Stephen was put in touch with me through Ryan of Totem Cyclery , Denver’s favorite one man bike shop. Stephen wanted to build what he described as “the bike version of my Toyota Tacoma, good as a daily driver but very capable to handle rough terrain when needed”. After a string of randonneur bikes it was a nice change for me to build an adventure bike. That said, a lot of the same elements found in randonneur bikes find their way onto the adventure bikes. Both typically feature racks and dynamo lighting, and a lot of the time the adventure bikes are even spec’d out to run fenders. Basically, versatility is the name of the game with this type of bike.
The differences between the randonneur and adventure bikes start to become more apparent when it comes to tire size and the terrain that they are intended for. Stephen’s frame is designed around 27.5 x 2.2″ knobby tires or 650b x 48mm with fenders when in road/commuter mode. The tire size and terrain also start to change the geometry a bit, mainly to provide clearance for the tires, avoid toe overlap and also make it more capable to navigate obstacles. The head tube angle starts to slacken, top tube gets longer while the stem gets a little shorter, and the bottom bracket height goes up.
The frame was made from Columbus Zona mountain bike tubing with generous curves in the stays to give adequate clearance for the tires and chainrings. I used the Columbus randonneur fork blades, but cut the excess length from the bottom instead of from the top as I usually do, to maximize the tube at its larger diameters and give a little more stiffness and strength while still offering some flex and compliance. The frame was fillet brazed since that method works best with geometry of this style of frame, while I used to the Pacenti MTB crown for the fork. There was a plethora of braze-ons for the racks, fenders, and dynamo lighting. I even handcrafted mini cable guides that I used to run the rear dynamo taillight wire along the chain stay.
Ryan from Totem headed off the parts build of the project. There was a lot of discussion about the parts during the course of the project and Ryan definitely brought his own experiences and prospective to the table. The goal was to balance performance with durability as Stephen intends to ride in pretty remote areas.

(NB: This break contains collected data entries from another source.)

Relaxed structures from a DFT study of Pb on Si's site at the Frank partial of interstitial type in Si (Fd-3m)

They can include metastable forms and reference structures, such as a clean host or a free molecule. Learned potentials proposed many of the starting structures, and made any amorphous part.

The defect in the dipole's cell (PbSi623, charge +2), relaxed in r2SCAN:
624
Lattice="20.0514 -20.3168 -0.0005 20.2121 20.3168 -0.0013 0 0 15.3992" pbc="T T T"
Si 25.36 -12.387 0.024
Si 18.645 -9.758 0.019
Si 14.126 -9.151 0.002
Si 20.892 -9.012 0.04
Si 14.137 -6.763 0.042
Si 25.555 6.786 0.039
Si 18.796 9.019 0.038
Si 25.577 9.18 0.001
Si 21.045 9.769 0.016
Si 14.334 12.398 0.021
Si 25.371 -10.043 0.061
Si 27.659 -9.518 0.104
Si 27.652 -7.134 0.119
Si 20.911 -6.664 0.08
Si 29.923 -6.563 0.132
Si 23.188 -5.985 0.101
Si 16.369 -5.893 0.067
Si 23.221 -3.616 0.14
Si 16.38 -3.515 0.118
Si 11.798 -2.815 0.12
Si 18.657 -2.736 0.129
Pb 27.949 2.748 0.105
Si 21.031 2.751 0.127
Si 23.308 3.534 0.115
Si 16.447 3.604 0.14
Si 23.321 5.914 0.064
Si 16.492 5.979 0.1
Si 9.773 6.561 0.133
Si 18.771 6.668 0.078
Si 12.042 7.139 0.12
Si 12.035 9.523 0.103
Si 14.322 10.053 0.06
Si 29.939 -4.167 0.179
Si 25.502 -2.925 0.168
Si 18.706 -0.364 0.192
Si 20.981 0.379 0.192
Si 14.162 2.894 0.168
Si 9.759 4.162 0.179
Si 25.473 -0.519 0.285
Si 14.174 0.474 0.279
Si 11.914 -0.296 0.424
Si 27.763 0.042 0.457
Si 8.301 -1.343 1.47
Si 31.376 1.364 1.465
Si 6.014 -1.135 1.595
Si 33.735 -1.111 1.646
Si 33.665 1.155 1.599
Si 35.844 -1.947 1.733
Si 5.96 1.129 1.663
Si 3.851 1.963 1.738
Si 37.816 1.983 1.728
Si 22.088 18.35 1.729
Si 19.94 19.161 1.745
Si 19.751 -19.143 1.75
Si 17.569 -15.992 1.833
Si 6.382 -4.769 1.838
Si 8.501 -3.64 1.838
Si 31.24 3.668 1.847
Si 33.347 4.792 1.85
Si 22.13 16.009 1.832
Si 24.12 -16.052 1.872
Si 19.763 -15.199 1.854
Si 13.091 -13.198 1.868
Si 26.441 -13.245 1.949
Si 19.754 -12.868 1.898
Si 15.271 -12.225 1.888
Si 21.989 -12.14 1.922
Si 15.275 -9.868 1.926
Si 10.807 -9.572 1.889
Si 17.502 -9.014 1.947
Si 10.855 -7.193 1.888
Si 33.329 -4.732 1.897
Si 35.627 -4.249 1.867
Si 6.366 4.744 1.903
Si 28.838 7.216 1.885
Si 22.191 9.031 1.945
Si 28.882 9.596 1.891
Si 24.418 9.89 1.922
Si 17.704 12.152 1.918
Si 24.427 12.247 1.884
Si 19.939 12.882 1.895
Si 26.61 13.222 1.863
Si 13.254 13.257 1.946
Si 19.935 15.213 1.851
Si 28.738 -10.436 2.032
Si 22.006 -9.806 1.963
Si 24.282 -9.183 1.989
Si 31 -7.496 2.043
Si 24.299 -6.822 2.024
Si 17.516 -6.653 1.989
Si 26.581 -6.21 2.05
Si 12.976 -6.031 1.97
Si 19.777 -5.88 2.009
Si 12.966 -3.595 2.035
Si 19.875 3.529 2.049
Si 19.91 5.892 2.007
Si 26.7 6.073 1.987
Si 13.106 6.207 2.048
Si 22.172 6.669 1.987
Si 15.387 6.826 2.022
Si 8.697 7.498 2.043
Si 15.408 9.189 1.987
Si 17.684 9.816 1.96
Si 10.958 10.441 2.032
Si 26.612 -3.807 2.088
Si 19.806 -3.517 2.051
Si 22.093 -2.789 2.07
Si 15.225 -2.736 2.05
Si 22.115 -0.411 2.127
Si 17.566 0.422 2.124
Si 17.589 2.798 2.067
Si 24.422 2.752 2.075
Si 10.791 3.155 2.138
Si 13.07 3.8 2.084
Si 28.902 -3.201 2.158
Si 15.301 -0.341 2.176
Si 24.381 0.349 2.184
Si 26.632 3.662 2.179
Si 10.879 0.718 2.422
Si 28.823 -0.792 2.472
Si 8.829 -0.074 3.333
Si 30.866 0.08 3.326
Si 5.037 -1.925 3.542
Si 34.655 1.943 3.542
Si 32.539 -1.584 3.568
Si 2.881 -1.155 3.644
Si 36.808 1.173 3.644
Si 7.161 1.596 3.581
Si 20.764 -18.337 3.678
Si 36.843 -1.142 3.656
Si 2.85 1.16 3.664
Si 18.93 18.352 3.675
Si 20.835 -15.995 3.775
Si 23.053 -15.256 3.8
Si 16.489 -15.224 3.77
Si 16.436 -12.902 3.809
Si 23.078 -12.941 3.844
Si 18.647 -12.094 3.827
Si 11.955 -10.228 3.816
Si 9.706 -6.54 3.802
Si 5.18 -4.216 3.753
Si 9.728 -4.149 3.787
Si 32.251 -3.873 3.819
Si 7.444 3.885 3.823
Si 29.965 4.175 3.773
Si 34.538 4.235 3.763
Si 29.99 6.565 3.8
Si 32.125 7.723 3.793
Si 27.736 10.255 3.816
Si 21.049 12.111 3.824
Si 27.783 12.619 3.794
Si 23.261 12.921 3.805
Si 16.616 12.955 3.84
Si 23.223 15.243 3.763
Si 16.642 15.269 3.795
Si 18.861 16.01 3.771
Si 25.36 -12.388 3.875
Si 25.371 -10.044 3.912
Si 18.649 -9.754 3.869
Si 14.116 -9.163 3.853
Si 20.896 -9.006 3.891
Si 14.133 -6.771 3.892
Si 20.918 -6.655 3.93
Si 16.366 -5.898 3.918
Si 23.319 5.914 3.917
Si 18.77 6.668 3.928
Si 25.548 6.813 3.901
Si 18.796 9.019 3.888
Si 25.57 9.199 3.859
Si 21.044 9.77 3.866
Si 14.322 10.053 3.909
Si 14.334 12.398 3.872
Si 27.659 -9.519 3.955
Si 27.652 -7.136 3.972
Si 29.925 -6.572 3.989
Si 23.197 -5.97 3.952
Si 29.94 -4.181 4.044
Si 23.237 -3.594 3.992
Si 16.377 -3.519 3.969
Si 25.524 -2.889 4.019
Si 11.798 -2.814 3.97
Si 18.654 -2.738 3.98
Si 18.702 -0.367 4.043
Si 20.975 0.377 4.044
Si 21.009 2.75 3.988
Si 27.888 2.834 4.003
Si 14.162 2.894 4.017
Si 23.276 3.531 3.983
Si 16.447 3.604 3.99
Si 9.759 4.162 4.029
Si 16.491 5.979 3.95
Si 9.773 6.561 3.983
Si 12.041 7.139 3.97
Si 12.035 9.523 3.954
Si 25.512 -0.468 4.132
Si 14.173 0.474 4.128
Si 11.913 -0.296 4.274
Si 27.772 0.299 4.278
Si 8.301 -1.342 5.32
Si 31.385 1.354 5.316
Si 6.014 -1.135 5.444
Si 33.673 1.152 5.445
Si 33.737 -1.113 5.497
Si 5.96 1.129 5.513
Si 19.751 -19.143 5.6
Si 35.846 -1.947 5.584
Si 3.851 1.963 5.588
Si 37.816 1.983 5.578
Si 22.087 18.352 5.579
Si 19.939 19.162 5.595
Si 24.122 -16.053 5.721
Si 17.575 -15.992 5.688
Si 19.768 -15.198 5.707
Si 13.084 -13.204 5.715
Si 19.757 -12.866 5.748
Si 15.266 -12.229 5.736
Si 10.806 -9.574 5.738
Si 10.855 -7.194 5.737
Si 6.382 -4.767 5.688
Si 33.33 -4.731 5.747
Si 35.628 -4.25 5.717
Si 8.501 -3.639 5.688
Si 31.189 3.655 5.675
Si 33.311 4.786 5.681
Si 28.835 7.215 5.732
Si 28.884 9.595 5.738
Si 24.424 12.255 5.737
Si 19.939 12.883 5.744
Si 26.609 13.224 5.714
Si 19.934 15.214 5.701
Si 22.129 16.011 5.681
Si 26.442 -13.245 5.799
Si 21.991 -12.138 5.771
Si 15.273 -9.871 5.775
Si 22.009 -9.803 5.813
Si 24.285 -9.178 5.838
Si 17.5 -9.015 5.797
Si 17.516 -6.654 5.839
Si 12.976 -6.032 5.82
Si 6.368 4.744 5.752
Si 26.713 6.053 5.817
Si 22.17 6.67 5.837
Si 22.189 9.032 5.796
Si 15.408 9.189 5.836
Si 17.683 9.817 5.81
Si 24.412 9.9 5.777
Si 17.704 12.152 5.768
Si 13.254 13.257 5.797
Si 28.739 -10.437 5.883
Si 31.001 -7.498 5.897
Si 24.304 -6.815 5.873
Si 26.586 -6.199 5.898
Si 19.778 -5.879 5.858
Si 26.62 -3.792 5.935
Si 12.965 -3.596 5.885
Si 19.808 -3.516 5.9
Si 22.096 -2.786 5.919
Si 15.224 -2.737 5.9
Si 24.461 2.75 5.899
Si 17.581 2.798 5.921
Si 19.864 3.53 5.905
Si 26.724 3.611 5.901
Si 13.068 3.799 5.933
Si 19.908 5.893 5.858
Si 13.106 6.206 5.898
Si 15.386 6.826 5.872
Si 8.697 7.498 5.894
Si 10.959 10.439 5.885
Si 28.9 -3.149 5.989
Si 22.118 -0.409 5.975
Si 15.299 -0.342 6.027
Si 17.564 0.421 5.975
Si 24.385 0.353 6.028
Si 10.789 3.155 5.987
Si 28.81 -0.708 6.278
Si 10.879 0.718 6.272
Si 8.828 -0.073 7.183
Si 30.862 0.087 7.182
Si 5.037 -1.923 7.391
Si 32.535 -1.58 7.417
Si 7.16 1.595 7.431
Si 34.653 1.941 7.392
Si 20.765 -18.337 7.528
Si 2.881 -1.155 7.494
Si 36.842 -1.141 7.507
Si 2.85 1.159 7.514
Si 36.808 1.174 7.493
Si 18.929 18.352 7.525
Si 20.844 -15.995 7.623
Si 23.059 -15.255 7.649
Si 16.471 -15.226 7.612
Si 5.179 -4.214 7.603
Si 9.727 -4.15 7.636
Si 29.966 4.169 7.625
Si 34.513 4.233 7.597
Si 29.986 6.562 7.646
Si 32.122 7.721 7.641
Si 27.783 12.618 7.642
Si 23.221 15.249 7.613
Si 16.643 15.269 7.645
Si 18.862 16.01 7.621
Si 16.433 -12.903 7.656
Si 23.081 -12.94 7.693
Si 25.362 -12.386 7.724
Si 18.645 -12.095 7.675
Si 11.955 -10.23 7.665
Si 18.648 -9.754 7.718
Si 14.115 -9.164 7.702
Si 20.896 -9.005 7.74
Si 14.133 -6.772 7.742
Si 9.706 -6.541 7.651
Si 32.251 -3.869 7.668
Si 7.443 3.884 7.674
Si 25.556 6.793 7.737
Si 18.793 9.02 7.738
Si 25.574 9.187 7.699
Si 21.041 9.772 7.715
Si 27.736 10.252 7.662
Si 21.047 12.112 7.673
Si 14.335 12.398 7.722
Si 23.257 12.93 7.654
Si 16.617 12.954 7.69
Si 25.373 -10.041 7.761
Si 27.66 -9.515 7.803
Si 27.653 -7.131 7.82
Si 20.92 -6.654 7.78
Si 29.921 -6.553 7.832
Si 23.199 -5.967 7.801
Si 16.366 -5.898 7.767
Si 23.24 -3.591 7.841
Si 16.378 -3.518 7.818
Si 11.797 -2.815 7.819
Si 18.656 -2.737 7.829
Si 21.026 2.75 7.827
Si 27.894 2.831 7.814
Si 23.305 3.531 7.815
Si 16.438 3.604 7.84
Si 23.323 5.913 7.764
Si 16.489 5.98 7.8
Si 9.774 6.561 7.833
Si 18.767 6.67 7.778
Si 12.042 7.137 7.82
Si 12.037 9.519 7.804
Si 14.323 10.053 7.76
Si 29.935 -4.151 7.879
Si 25.527 -2.883 7.868
Si 18.704 -0.366 7.892
Si 20.979 0.378 7.892
Si 14.156 2.894 7.868
Si 9.759 4.161 7.879
Si 25.514 -0.46 7.979
Si 14.172 0.473 7.978
Si 11.912 -0.297 8.124
Si 27.774 0.31 8.127
Si 8.301 -1.342 9.169
Si 31.388 1.36 9.169
Si 6.014 -1.135 9.295
Si 33.733 -1.112 9.348
Si 33.675 1.153 9.297
Si 19.75 -19.143 9.45
Si 35.842 -1.947 9.433
Si 5.96 1.129 9.363
Si 3.851 1.963 9.438
Si 37.816 1.983 9.428
Si 22.088 18.352 9.43
Si 19.939 19.162 9.445
Si 17.577 -15.991 9.524
Si 19.769 -15.197 9.549
Si 6.381 -4.766 9.537
Si 8.501 -3.638 9.537
Si 31.191 3.66 9.529
Si 33.313 4.788 9.53
Si 22.129 16.011 9.534
Si 24.122 -16.053 9.573
Si 13.085 -13.202 9.563
Si 26.442 -13.245 9.649
Si 19.757 -12.866 9.596
Si 15.267 -12.227 9.584
Si 21.991 -12.137 9.62
Si 15.274 -9.87 9.624
Si 10.806 -9.573 9.587
Si 17.501 -9.014 9.646
Si 10.855 -7.193 9.586
Si 33.33 -4.731 9.596
Si 35.628 -4.249 9.566
Si 6.367 4.744 9.603
Si 28.835 7.217 9.579
Si 22.188 9.032 9.642
Si 28.884 9.597 9.586
Si 24.412 9.901 9.614
Si 17.704 12.152 9.619
Si 24.424 12.255 9.58
Si 19.939 12.883 9.595
Si 26.609 13.225 9.561
Si 13.254 13.258 9.645
Si 19.935 15.214 9.551
Si 28.738 -10.436 9.731
Si 22.01 -9.802 9.662
Si 24.286 -9.177 9.687
Si 31 -7.495 9.738
Si 24.305 -6.814 9.722
Si 17.517 -6.653 9.688
Si 26.587 -6.197 9.747
Si 12.976 -6.032 9.669
Si 19.778 -5.879 9.708
Si 12.965 -3.596 9.734
Si 19.809 -3.516 9.749
Si 15.224 -2.737 9.749
Si 24.461 2.751 9.745
Si 19.864 3.529 9.741
Si 26.724 3.613 9.707
Si 19.908 5.893 9.704
Si 26.714 6.054 9.664
Si 13.106 6.206 9.749
Si 22.169 6.67 9.683
Si 15.386 6.826 9.722
Si 8.697 7.498 9.743
Si 15.408 9.189 9.687
Si 17.684 9.817 9.661
Si 10.958 10.441 9.73
Si 26.621 -3.79 9.783
Si 28.901 -3.145 9.838
Si 22.097 -2.786 9.768
Si 22.119 -0.409 9.824
Si 17.565 0.421 9.823
Si 17.581 2.798 9.764
Si 10.789 3.155 9.838
Si 13.068 3.799 9.785
Si 15.3 -0.341 9.876
Si 24.384 0.354 9.875
Si 28.809 -0.703 10.129
Si 10.878 0.718 10.122
Si 8.829 -0.074 11.033
Si 30.861 0.094 11.034
Si 5.037 -1.925 11.242
Si 34.655 1.943 11.243
Si 32.53 -1.579 11.269
Si 2.881 -1.155 11.345
Si 36.808 1.173 11.344
Si 7.161 1.596 11.281
Si 20.764 -18.337 11.378
Si 36.842 -1.143 11.356
Si 2.85 1.16 11.364
Si 34.543 4.238 11.43
Si 18.929 18.352 11.375
Si 20.836 -15.995 11.473
Si 23.053 -15.256 11.499
Si 16.493 -15.222 11.453
Si 16.438 -12.9 11.503
Si 23.078 -12.941 11.543
Si 18.649 -12.093 11.524
Si 11.956 -10.226 11.514
Si 9.706 -6.539 11.499
Si 5.18 -4.216 11.453
Si 9.728 -4.148 11.486
Si 32.253 -3.87 11.517
Si 7.443 3.884 11.524
Si 29.967 4.178 11.476
Si 29.99 6.569 11.493
Si 32.126 7.726 11.489
Si 25.569 9.202 11.539
Si 27.735 10.257 11.508
Si 21.049 12.11 11.523
Si 27.783 12.621 11.49
Si 23.261 12.921 11.505
Si 16.616 12.955 11.54
Si 23.223 15.243 11.464
Si 16.642 15.269 11.495
Si 18.861 16.009 11.471
Si 25.36 -12.387 11.574
Si 25.371 -10.043 11.61
Si 18.65 -9.752 11.567
Si 14.116 -9.162 11.551
Si 20.897 -9.005 11.589
Si 14.133 -6.771 11.591
Si 20.92 -6.654 11.629
Si 16.366 -5.897 11.616
Si 27.887 2.837 11.624
Si 23.277 3.531 11.648
Si 23.318 5.915 11.61
Si 16.491 5.979 11.65
Si 18.77 6.668 11.628
Si 25.545 6.817 11.571
Si 18.796 9.019 11.588
Si 21.044 9.77 11.565
Si 14.322 10.053 11.61
Si 14.334 12.399 11.571
Si 27.659 -9.518 11.652
Si 27.652 -7.135 11.668
Si 29.923 -6.566 11.675
Si 23.198 -5.968 11.65
Si 29.94 -4.172 11.716
Si 23.24 -3.593 11.69
Si 16.378 -3.518 11.667
Si 25.527 -2.887 11.717
Si 11.798 -2.814 11.669
Si 18.655 -2.738 11.678
Si 18.704 -0.366 11.741
Si 20.978 0.377 11.74
Si 21.009 2.75 11.666
Si 14.162 2.894 11.718
Si 16.447 3.604 11.69
Si 9.759 4.162 11.729
Si 9.774 6.562 11.683
Si 12.041 7.14 11.67
Si 12.035 9.523 11.653
Si 25.511 -0.465 11.825
Si 14.174 0.474 11.828
Si 11.914 -0.296 11.974
Si 27.767 0.305 11.979
Si 8.302 -1.343 13.02
Si 31.386 1.367 13.023
Si 6.015 -1.135 13.144
Si 33.673 1.153 13.148
Si 33.733 -1.112 13.197
Si 5.96 1.129 13.212
Si 19.75 -19.143 13.3
Si 35.842 -1.947 13.283
Si 3.851 1.963 13.287
Si 37.815 1.983 13.278
Si 31.256 3.679 13.342
Si 22.088 18.35 13.279
Si 19.939 19.161 13.295
Si 24.12 -16.052 13.422
Si 17.569 -15.992 13.381
Si 19.763 -15.199 13.403
Si 13.094 -13.191 13.408
Si 19.755 -12.867 13.446
Si 15.274 -12.222 13.432
Si 10.807 -9.571 13.436
Si 10.855 -7.191 13.435
Si 6.382 -4.769 13.388
Si 33.329 -4.731 13.447
Si 35.627 -4.249 13.416
Si 8.501 -3.64 13.388
Si 26.631 3.676 13.423
Si 33.358 4.801 13.358
Si 28.838 7.223 13.424
Si 28.881 9.601 13.433
Si 24.427 12.247 13.435
Si 19.94 12.882 13.444
Si 26.61 13.221 13.413
Si 19.935 15.213 13.401
Si 22.13 16.009 13.382
Si 26.441 -13.245 13.498
Si 21.989 -12.14 13.47
Si 15.277 -9.866 13.472
Si 22.007 -9.805 13.512
Si 24.283 -9.181 13.537
Si 17.503 -9.013 13.495
Si 17.517 -6.652 13.537
Si 12.976 -6.03 13.519
Si 6.366 4.744 13.452
Si 26.698 6.085 13.492
Si 22.171 6.669 13.534
Si 22.191 9.031 13.494
Si 15.408 9.189 13.536
Si 17.684 9.816 13.51
Si 24.418 9.89 13.471
Si 17.704 12.152 13.468
Si 13.253 13.258 13.495
Si 28.738 -10.436 13.581
Si 30.999 -7.494 13.59
Si 24.302 -6.819 13.572
Si 26.584 -6.204 13.596
Si 19.778 -5.879 13.557
Si 26.621 -3.799 13.63
Si 12.966 -3.595 13.584
Si 19.807 -3.516 13.598
Si 22.094 -2.788 13.617
Si 15.225 -2.736 13.599
Si 17.589 2.798 13.618
Si 24.425 2.753 13.571
Si 19.875 3.529 13.598
Si 13.07 3.8 13.633
Si 19.91 5.892 13.556
Si 13.106 6.207 13.598
Si 15.387 6.826 13.572
Si 8.697 7.498 13.593
Si 10.958 10.442 13.581
Si 28.914 -3.184 13.671
Si 22.119 -0.41 13.674
Si 15.301 -0.341 13.726
Si 24.387 0.349 13.723
Si 17.567 0.422 13.674
Si 10.791 3.155 13.688
Si 28.825 -0.767 13.954
Si 10.879 0.718 13.972
Si 8.829 -0.074 14.883
Si 30.851 0.089 14.88
Si 5.037 -1.925 15.091
Si 32.529 -1.577 15.118
Si 7.161 1.595 15.13
Si 34.651 1.941 15.095
Si 20.764 -18.337 15.227
Si 2.881 -1.156 15.194
Si 36.842 -1.142 15.206
Si 2.85 1.16 15.214
Si 36.806 1.174 15.194
Si 18.929 18.352 15.224
Si 20.836 -15.995 15.323
Si 23.053 -15.255 15.349
Si 16.476 -15.226 15.312
Si 5.18 -4.216 15.303
Si 9.728 -4.15 15.336
Si 34.521 4.235 15.297
Si 30.16 4.29 15.308
Si 30.023 6.634 15.343
Si 32.151 7.759 15.34
Si 27.784 12.615 15.343
Si 23.223 15.243 15.313
Si 16.642 15.269 15.344
Si 18.861 16.009 15.321
Si 16.432 -12.904 15.356
Si 23.078 -12.941 15.393
Si 18.644 -12.097 15.375
Si 11.968 -10.205 15.364
Si 9.707 -6.542 15.351
Si 32.252 -3.869 15.368
Si 7.443 3.884 15.373
Si 27.737 10.249 15.363
Si 21.049 12.11 15.373
Si 23.261 12.922 15.354
Si 16.616 12.954 15.39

We used the new GRX derailleurs from Shimano but opted for the 10 speed version as the 10 speed chain would offer a little more strength than the 11 speed. White Industries cranks were used in place of the Shimano cranks to utilize the options in chain ring sizes and keep things classy with some MUSA bling. We also skipped the disc brakes and went with Paul Comp canti brakes since Stephen was both a fan of rim brakes and it also allows me to build the fork in a way that offers the right amount of flex instead of having to overbuild in order to compensate for the stress disc brakes add to the fork blades.
The wheelset comprises of HED Belgium rims with a Schmidt Son SL hub in the front and White Industries MI5 rear hub. The bike is currently wearing Sim Works Super Yummy 2.2″ tires. A White Industries headset was used with a Sim Works stem. The handlebars are the Spank Vibrocore dropbars which have a foam core layer inside the bars to help reduce vibrations and hand numbness. Things are topped off with a Paul Comp seat post and Berthoud saddle. Brian from da Vinci Tandems did the paint work, a beautiful mix of emerald green and coral red for the logos.
The rack is a modular set up featuring a medium sized platform for the handlebar bag, detachable lowriders, a set of struts with mounts for Salsa Anything cages (not shown) and the front handlebar bag is kept in place with one of my QR decaleurs. The front and rear light are both Schmidt and I made a custom mount for the rear light.
The hard work on Ryan’s part, along with the enthusiasm and encouragement from Stephen really helped to produce an awesome bike. It was a lot of fun working with both of them. More projects like this please!